- Text passage:
To utilize the above script in an R Markdown file, we simply insert the code below as a chunk into the R Markdown file. This will source the script to apply all the necessary knit settings when an R Markdown file is knit.
source(here::here("rmd_config.R"))
For a Jekyll blog, you’ll also want to include certain YAML header content such as tags or the title of the post. To do this we can use the preserve_yaml
output setting in generating our .md file and then insert whatever YAML content we need into the header. Below is an example YAML header (the first part of your R Markdown document) which will generate a github-style (“gfm”) .md document. In this example I’ve added the fields “layout”, “title”, “date”, “author”, and “tags” which are all used by Jekyll in creating the blog post.
---
layout: post
title: "Deploying R Markdown Online"
date: 2020-03-22
author: Jesse Cambon
tags: [ r ]
output:
md_document:
pandoc_args: ["--wrap=none"]
variant: gfm
preserve_yaml: TRUE
---
Note that the pandoc_args
setting is to prevent the knit process from inserting extra line breaks into the Markdown file that don’t exist in our R Markdown file. The extra line breaks normally are invisible, but I found they showed up when I pushed content to R-Bloggers which caused paragraphs to be broken up.

- Problems to work on:
a: Going by the passage on R Markdown and Jekyll, explain why the pandoc_args setting is used and what trouble the author ran into that it helps avoid. Keep it to one to three sentences.
b: Which five fields does the passage on R Markdown and Jekyll say were added to the example YAML header for Jekyll to use in creating the blog post?

- Data extract:
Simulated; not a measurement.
{"material": "I4₁/amd Zr₉S₂(001) on P6₃mc CdS(11-20)", "family": "metals on semiconductors and insulators", "design": {"substrate": "CdS", "film": "Zr9S2", "fit": 1}, "method": "One abrupt interface between two stoichiometric slabs in vacuum, at 0 K, with the film strained to the substrate. Indices are on the axes of each space group's standard setting. Each crystal was relaxed beforehand in r²SCAN+rVV10 in VASP. The learned potential PET-MAD ranked its faces and endings, and with D3 chose the arrangement, and but for magnetic metals and some other magnets set the film's thinning and inner displacements and each slab's far face, which DFT holds as they are. r²SCAN+rVV10 in our DFT code (PAW, 480 eV, dipole correction) relaxed up to 6 Å on each side of the interface, and the same atoms of each slab alone, for up to three pairs of endings. The values are those of the pair with the highest work of separation less the cost of its two cuts, which is the potential's less what the bare slabs gain in DFT. Band edges are those of the unstrained bulk crystals in HSE06, plus any spin–orbit shift from r²SCAN in VASP, lined up by the atoms' potentials in each slab's middle, and followed to the interface along any field there.", "check_against_measurements": {"summary": "The barriers were compared with published measurements on 249 pairs, whatever face was measured and with a pair's two barriers related by its measured gap, and were 0.45 eV off for electrons and 0.53 for holes (root mean square), with the largest misses on wide gaps. Their differences between two substrates under one metal beat predicting none, though for electrons only narrowly without the gaps of over 5 eV, but those between two metals on one substrate didn't: they were 0.44 eV off against 0.38, though 70% of those measured at 0.2 eV or more had the right sign. The works were compared with those of 62 pairs, mostly from liquid drops on ceramics or glass and then raised by 28% (the median by which the solid metals' calculated surface energies exceed their liquids' measured surface tensions), and were 0.76 J/m² too high on average, most of all on nitrides, SiC and diamond, and their differences were worse than predicting none (1.04 against 0.54 J/m²). The dipole is unchecked. Where two metals' barriers were calculated to differ by 0.65 eV or more, the measured difference was typically a third of that, so a ranking of metals is the calculation's, and may not hold in real contacts. The 25 electron barriers that were calculated at 0.6 eV or less, with 1.5 eV or more for holes, were 0.5 eV too low on average. About a fifth of the library was added after this comparison: most of its magnets, ordered alloys and semimetals, every crystal of over 24 atoms, and those with Pr, Nd or a noble gas. Eleven electron barriers with those metals, seven of them Cr's, were then 0.77 eV off, or 0.43 without Cr on BN, which was 2.2 eV too low. Three more were stopped unfinished.", "properties": {"electron barrier": {"bar": "missed, with an error in a change of substrate of 0.63 eV, against a bar of 0.40 and 1.31 for predicting no change", "least_change_taken_as_resolved": "0.65 eV"}, "hole barrier": {"bar": "missed, with an error in a change of substrate of 0.80 eV, against a bar of 0.40 and 1.71 for predicting no change", "least_change_taken_as_resolved": "0.8 eV"}}, "failed": {"a barrier's change between two metals on one substrate": "an error of 0.44 eV, against a bar of 0.40 and 0.38 for predicting no change", "work of separation": "an error in a change of 1.04 J/m², against a bar of 0.45 and 0.54 for predicting no change"}}, "known_limit": "Against measurements of liquid metals on crystals with a gap, this method's works of separation did worse than predicting no change. They are those of ideal, clean faces, and can be many times the measured ones, above all on diamond, SiC and nitrides.", "warnings": ["Only those faces of Zr₉S₂ that have small cells were tried, so it may have one of lower energy.", "Nothing tests how far the two crystals would react in time, or whether this interface could be grown. Other faces, endings or oxygen contents can give very different values."], "caution": "Some of these results are doubtful; see the notes after them.", "substrate": {"formula": "CdS", "space_group": "P6_3mc", "lattice_lengths_A": [4.149, 4.149, 6.761], "face": "(11-20)", "cells_in_the_ending": 1, "outer_planes_before_relaxing": "Cd₂S₂, Cd₂S₂ at 2.1 Å", "on_the_relaxed_bare_face": "each element's outermost atom lies at a depth of 0.0 Å for S and 0.6 Å for Cd", "hse06_gap_eV": 2.19, "r2scan_rvv10_gap_without_spin_orbit_coupling_eV": 1.59, "spin_orbit_coupling_included": true, "bare_ionisation_energy_eV": 6.67, "bare_electron_affinity_eV": 4.48}, "film": {"formula": "Zr9S2", "space_group": "I4_1/amd", "lattice_lengths_A": [9.785, 9.785, 19.189], "face": "(001)", "cells_in_the_ending": 1, "outer_planes_before_relaxing": "Zr₂, Zr₅ at 0.9 Å, Zr at 1.2 Å, Zr₂ at 2.0 Å", "on_the_relaxed_bare_face": "each element's outermost atom lies at a depth of 0.0 Å for Zr and 3.2 Å for S", "note": "The lattice lengths are the unstrained crystal's, and the bare levels the strained film's.", "bare_work_function_eV": 3.64}, "fit": "1 cell of Zr₉S₂(001) on 2 of CdS(11-20), with [010] along [1-101], in 97.2 Å² and 138 atoms; the film is strained by +3.9% and −2.3% in the plane and −0.4% along its normal", "values": {"electron_barrier_eV": -0.05, "hole_barrier_eV": 2.24, "work_of_separation_J_per_m2": 3.09, "shortest_distance_across_A": 2.52, "interface_dipole_eV": -0.79}, "standard_errors": {"electron_barrier_eV": 0.2, "hole_barrier_eV": 0.2, "interface_dipole_eV": 0.2}, "definitions": {"electron_barrier_eV": "The substrate's conduction edge less the Fermi level.", "hole_barrier_eV": "The Fermi level less the substrate's valence edge.", "work_of_separation_J_per_m2": "The energy to part the interface into two relaxed slabs, with the film still strained.", "shortest_distance_across_A": "The shortest distance between an atom of the substrate and one of the film.", "interface_dipole_eV": "How far joining raises the film's levels against the substrate's, from where a common vacuum level puts them.", "standard_errors": "Rough allowances for tied endings, a field in a slab, charge in r²SCAN's bands or a semimetal's gap on the k-mesh. They aren't statistical, and leave out the method's own error."}, "search": ["the learned potential PET-MAD, with D3's dispersion, relaxed 32 placings of 2 pairs of endings, and has a work of separation of 3.02 J/m² for this one", "CdS ends, before relaxing and in one cell of its face, in Cd₂S₂, Cd₂S₂ at 2.1 Å", "Zr₉S₂ ends, before relaxing and in one cell of its face, in Zr₂, Zr₅ at 0.9 Å, Zr at 1.2 Å, Zr₂ at 2.0 Å"], "other_endings": ["in the same DFT with Zr₉S₂ ending in Zr₂, Zr₂ at 0.7 Å, S₄ at 1.1 Å, Zr₂ at 1.4 Å, which ranks 1.39 J/m² behind: electron barrier 0.03 eV, hole barrier 2.17 eV, dipole −0.91 eV and work of separation 1.72 J/m², with a bare work function of 3.59 eV for Zr₉S₂ and Zr–S nearest across (its joined cell's furthest atom, of S, moved 1.97 Å; less sure, for charge in r²SCAN's own bands, a rearranged joined cell and the start of a reaction or of mixing)"], "bonding": "shortest distance across 2.52 Å (Zr–S, the film's atom first); contacts within 1.17 times their covalent radii and 0.7 Å of both atoms' shortest: Zr–S 17.5 per nm² at 2.52–2.84 Å, Zr–Cd 19.6 per nm² at 2.87–3.31 Å", "structure": {"cell_A": [[6.761, 7.187, 0.0], [-6.761, 7.187, 0.0], [0.0, 0.0, 44.8]], "symbols": "Cd Cd S S Cd Cd S S Cd Cd S S Cd Cd S S Cd Cd S S Cd Cd S S Cd Cd S S Cd Cd S S Cd Cd S S Cd Cd S S Cd Cd S S Cd Cd S S Cd Cd S S Cd Cd S S Cd Cd S S Cd Cd S S Cd Cd S S Cd Cd S S Zr Zr Zr Zr S S S S Zr Zr Zr Zr Zr Zr Zr Zr Zr Zr Zr Zr Zr Zr Zr Zr Zr Zr S S S S Zr Zr Zr Zr Zr Zr Zr Zr Zr Zr Zr Zr Zr Zr Zr Zr Zr Zr S S S S Zr Zr Zr Zr Zr Zr Zr Zr Zr Zr Zr Zr Zr Zr", "substrate_atoms": 72, "positions_from_the_learned_potential_A": [[-0.33, 4.38, 7.72], [-3.71, 9.99, 7.72], [4.12, 4.92, 7.1], [0.74, 2.27, 7.1], [-0.01, 1.17, 9.22], [3.37, 6.02, 9.22], [-2.57, 8.43, 9.32], [0.81, 5.95, 9.32], [-0.02, 4.77, 11.41], [-3.4, 9.6, 11.41], [4.19, 4.81, 11.34], [0.81, 2.37, 11.34], [0.0, 1.2, 13.44], [3.38, 5.99, 13.44], [-2.54, 8.38, 13.44], [0.84, 5.99, 13.44], [0.0, 4.79, 15.51], [-3.38, 9.58, 15.51], [4.22, 4.79, 15.51], [0.84, 2.4, 15.51], [0.0, 1.2, 17.59], [3.38, 5.99, 17.59], [-2.54, 8.38, 17.59], [0.84, 5.99, 17.59], [0.07, 4.78, 19.68], [-3.6, 9.69, 19.45], [4.26, 4.81, 19.61], [0.69, 2.34, 19.82], [0.09, 1.49, 22.2], [3.35, 6.4, 21.3], [-2.42, 8.48, 21.32], [0.96, 5.9, 21.91], [1.72, 6.56, 24.41], [-1.94, 10.04, 23.14], [5.04, 5.48, 23.11], [2.35, 3.28, 24.42], [-0.33, 11.57, 7.72], [3.05, 9.99, 7.72], [-2.64, 4.92, 7.1], [0.74, 9.46, 7.1], [-0.01, 8.35, 9.22], [-3.39, 6.02, 9.22], [4.19, 8.43, 9.32], [0.81, 13.13, 9.32], [-0.02, 11.95, 11.41], [3.36, 9.6, 11.41], [-2.57, 4.81, 11.34], [0.81, 9.56, 11.34], [0.0, 8.38, 13.44], [-3.38, 5.99, 13.44], [4.22, 8.38, 13.44], [0.84, 13.18, 13.44], [0.0, 11.98, 15.51], [3.38, 9.58, 15.51], [-2.54, 4.79, 15.51], [0.84, 9.58, 15.51], [0.0, 8.38, 17.59], [-3.38, 5.99, 17.59], [4.22, 8.38, 17.59], [0.84, 13.18, 17.59], [0.04, 11.95, 19.65], [3.54, 9.68, 19.61], [-2.46, 4.87, 19.78], [1.0, 9.6, 19.53], [0.11, 8.15, 21.33], [-3.04, 4.88, 22.25], [4.03, 8.77, 22.11], [-5.6, 6.02, 21.49], [-4.05, 7.55, 22.99], [-0.85, 3.8, 24.37], [-1.34, 7.29, 24.48], [0.78, 10.12, 23.06], [2.92, 9.82, 37.7], [4.87, 7.86, 37.7], [1.87, 6.67, 37.45], [-0.82, 3.82, 37.45], [-3.11, 5.24, 37.48], [0.46, 8.88, 37.61], [4.15, 5.25, 37.49], [0.58, 1.6, 37.59], [2.23, 3.49, 36.86], [-1.19, 6.99, 36.86], [-4.18, 7.46, 36.28], [-1.53, 10.22, 36.28], [1.54, 11.45, 35.81], [-0.48, 13.43, 35.82], [3.9, 8.84, 35.02], [0.96, 8.46, 34.99], [3.49, 5.72, 34.94], [0.08, 2.04, 34.99], [-2.44, 4.77, 34.94], [0.53, 5.24, 34.97], [-3.82, 9.88, 33.99], [-1.89, 7.81, 34.0], [-5.09, 6.51, 33.6], [-0.62, 11.17, 33.6], [2.43, 10.44, 32.87], [5.38, 7.23, 32.87], [0.83, 1.64, 32.53], [3.9, 4.94, 32.52], [0.21, 8.84, 32.53], [-2.86, 5.55, 32.52], [2.4, 7.27, 32.18], [-1.35, 3.22, 32.19], [1.67, 4.0, 31.48], [-0.62, 6.48, 31.48], [-3.83, 7.77, 31.11], [-1.89, 9.9, 31.11], [0.52, 12.44, 30.32], [1.0, 9.35, 30.14], [-3.33, 4.73, 30.14], [0.05, 1.14, 30.14], [4.38, 5.76, 30.14], [3.91, 8.84, 29.96], [1.5, 6.31, 29.19], [-0.46, 4.17, 29.2], [-4.01, 10.07, 28.85], [-1.72, 7.6, 28.86], [-4.67, 6.89, 28.07], [-1.03, 10.78, 28.14], [3.6, 5.26, 27.77], [0.53, 1.9, 27.72], [-2.59, 5.21, 27.72], [0.53, 8.56, 27.75], [1.94, 10.9, 27.29], [5.86, 6.76, 27.31], [2.85, 7.71, 26.78], [-1.82, 2.75, 26.86], [1.46, 4.2, 26.59], [-0.46, 6.28, 26.61], [-2.89, 8.85, 25.89], [0.98, 1.26, 25.26], [-3.22, 5.73, 25.28], [-0.01, 9.32, 25.37], [4.35, 4.68, 25.42], [0.72, 12.6, 23.95], [2.9, 9.96, 24.37], [4.98, 7.7, 24.41]], "relaxed_positions_A": [[-0.33, 4.38, 7.72], [-3.71, 9.99, 7.72], [4.12, 4.92, 7.1], [0.74, 2.27, 7.1], [-0.01, 1.17, 9.22], [3.37, 6.02, 9.22], [-2.57, 8.43, 9.32], [0.81, 5.95, 9.32], [-0.02, 4.77, 11.41], [-3.4, 9.6, 11.41], [4.19, 4.81, 11.34], [0.81, 2.37, 11.34], [0.0, 1.2, 13.44], [3.38, 5.99, 13.44], [-2.54, 8.38, 13.44], [0.84, 5.99, 13.44], [0.0, 4.79, 15.51], [-3.38, 9.58, 15.51], [4.22, 4.79, 15.51], [0.84, 2.4, 15.51], [0.0, 1.2, 17.59], [3.38, 5.99, 17.59], [-2.54, 8.38, 17.59], [0.84, 5.99, 17.59], [0.06, 4.78, 19.7], [-3.61, 9.66, 19.5], [4.24, 4.78, 19.59], [0.67, 2.34, 19.82], [0.07, 1.46, 22.24], [3.33, 6.38, 21.31], [-2.4, 8.42, 21.31], [0.95, 5.87, 21.92], [1.73, 6.52, 24.47], [-1.93, 10.04, 23.13], [4.99, 5.49, 23.11], [2.33, 3.3, 24.41], [-0.33, 11.57, 7.72], [3.05, 9.99, 7.72], [-2.64, 4.92, 7.1], [0.74, 9.46, 7.1], [-0.01, 8.35, 9.22], [-3.39, 6.02, 9.22], [4.19, 8.43, 9.32], [0.81, 13.13, 9.32], [-0.02, 11.95, 11.41], [3.36, 9.6, 11.41], [-2.57, 4.81, 11.34], [0.81, 9.56, 11.34], [0.0, 8.38, 13.44], [-3.38, 5.99, 13.44], [4.22, 8.38, 13.44], [0.84, 13.18, 13.44], [0.0, 11.98, 15.51], [3.38, 9.58, 15.51], [-2.54, 4.79, 15.51], [0.84, 9.58, 15.51], [0.0, 8.38, 17.59], [-3.38, 5.99, 17.59], [4.22, 8.38, 17.59], [0.84, 13.18, 17.59], [0.02, 11.93, 19.66], [3.55, 9.69, 19.64], [-2.46, 4.89, 19.77], [1.0, 9.59, 19.52], [0.14, 8.14, 21.38], [-3.08, 4.91, 22.28], [4.02, 8.75, 22.08], [-5.63, 6.06, 21.44], [-4.05, 7.58, 23.02], [-0.81, 3.85, 24.41], [-1.32, 7.27, 24.48], [0.82, 10.1, 23.06], [2.92, 9.83, 37.74], [4.88, 7.87, 37.75], [1.87, 6.68, 37.49], [-0.82, 3.84, 37.49], [-3.1, 5.26, 37.53], [0.46, 8.9, 37.65], [4.15, 5.26, 37.53], [0.59, 1.61, 37.64], [2.23, 3.5, 36.91], [-1.18, 7.01, 36.91], [-4.18, 7.47, 36.32], [-1.53, 10.23, 36.32], [1.54, 11.46, 35.85], [-0.48, 13.44, 35.86], [3.91, 8.85, 35.06], [0.97, 8.47, 35.04], [3.5, 5.73, 34.99], [0.09, 2.06, 35.03], [-2.43, 4.79, 34.98], [0.53, 5.25, 35.01], [-3.81, 9.89, 34.04], [-1.89, 7.82, 34.04], [-5.09, 6.52, 33.64], [-0.62, 11.19, 33.64], [2.43, 10.45, 32.91], [5.38, 7.25, 32.92], [0.83, 1.66, 32.57], [3.91, 4.95, 32.57], [0.22, 8.86, 32.57], [-2.85, 5.56, 32.57], [2.41, 7.28, 32.23], [-1.35, 3.24, 32.23], [1.67, 4.02, 31.53], [-0.62, 6.49, 31.53], [-3.83, 7.79, 31.15], [-1.88, 9.92, 31.16], [0.53, 12.45, 30.36], [1.01, 9.37, 30.18], [-3.33, 4.74, 30.18], [0.05, 1.15, 30.18], [4.39, 5.77, 30.18], [3.91, 8.85, 30.0], [1.5, 6.32, 29.23], [-0.45, 4.18, 29.23], [-4.03, 10.11, 28.94], [-1.69, 7.59, 28.94], [-4.65, 6.91, 28.14], [-1.04, 10.78, 28.21], [3.61, 5.25, 27.8], [0.55, 1.91, 27.76], [-2.58, 5.24, 27.77], [0.51, 8.56, 27.78], [1.89, 10.99, 27.33], [5.94, 6.68, 27.33], [2.85, 7.73, 26.85], [-1.8, 2.76, 26.87], [1.49, 4.18, 26.61], [-0.47, 6.29, 26.64], [-2.9, 8.85, 25.84], [0.96, 1.2, 25.3], [-3.28, 5.73, 25.32], [0.0, 9.35, 25.38], [4.39, 4.65, 25.45], [0.69, 12.6, 23.91], [2.97, 9.99, 24.4], [4.95, 7.72, 24.45]], "largest_force_eV_per_A": 0.047}, "notes_on_the_results": {"warnings": ["The Fermi level has reached r²SCAN's own conduction band, whose carriers hold it back, so the barriers are less sure. The edges are read just behind the relaxed atoms.", "A negative barrier's size isn't reliable, since the edges were corrected after the charge had settled, and the k-mesh misses the band's extremum. It means that there is little or no barrier, and that the other is about the gap.", "The joined cell has rearranged, moving an atom of Cd in CdS by 4.0 Å and an atom of Zr in Zr₉S₂ by 1.3 Å, and another search could end elsewhere.", "The crystals have begun to react or mix, and the values include that. These atoms have lost at least half of their shortest bonds to their own crystal, and are bonded to the other: 2 Cd of CdS (from S to Zr)."]}, "run_times": ["structure search with the learned potential PET-MAD and D3 (138 atoms): 514 s on 16 vCPUs (AMD EPYC).", "r²SCAN+rVV10 potentials and edges of a bulk crystal in our DFT code (4 atoms): 5 s on 16 vCPUs (Intel Xeon).", "HSE06 band edges of a bulk crystal in our DFT code (4 atoms): 23 s on 16 vCPUs (Intel Xeon).", "r²SCAN+rVV10 relaxation of a slab in our DFT code, 5 runs (66 to 138 atoms): 27 to 663 s each on 16 vCPUs (AMD EPYC, Intel Xeon).", "r²SCAN+rVV10 single point of a slab in our DFT code, 2 runs (138 atoms): 246 to 311 s each on 60 vCPUs (Intel Xeon).", "r²SCAN+rVV10 single point of a slab in our DFT code, 3 runs (66 to 72 atoms): 71 to 119 s each on 16 vCPUs (AMD EPYC, Intel Xeon)."]}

- Answers by item:
a: The pandoc_args setting stops the knit process from putting extra line breaks into the Markdown file that aren't in the R Markdown file. Those line breaks are normally invisible, but they showed up when the author pushed content to R-Bloggers and caused paragraphs to be broken up.

b: "layout", "title", "date", "author", and "tags"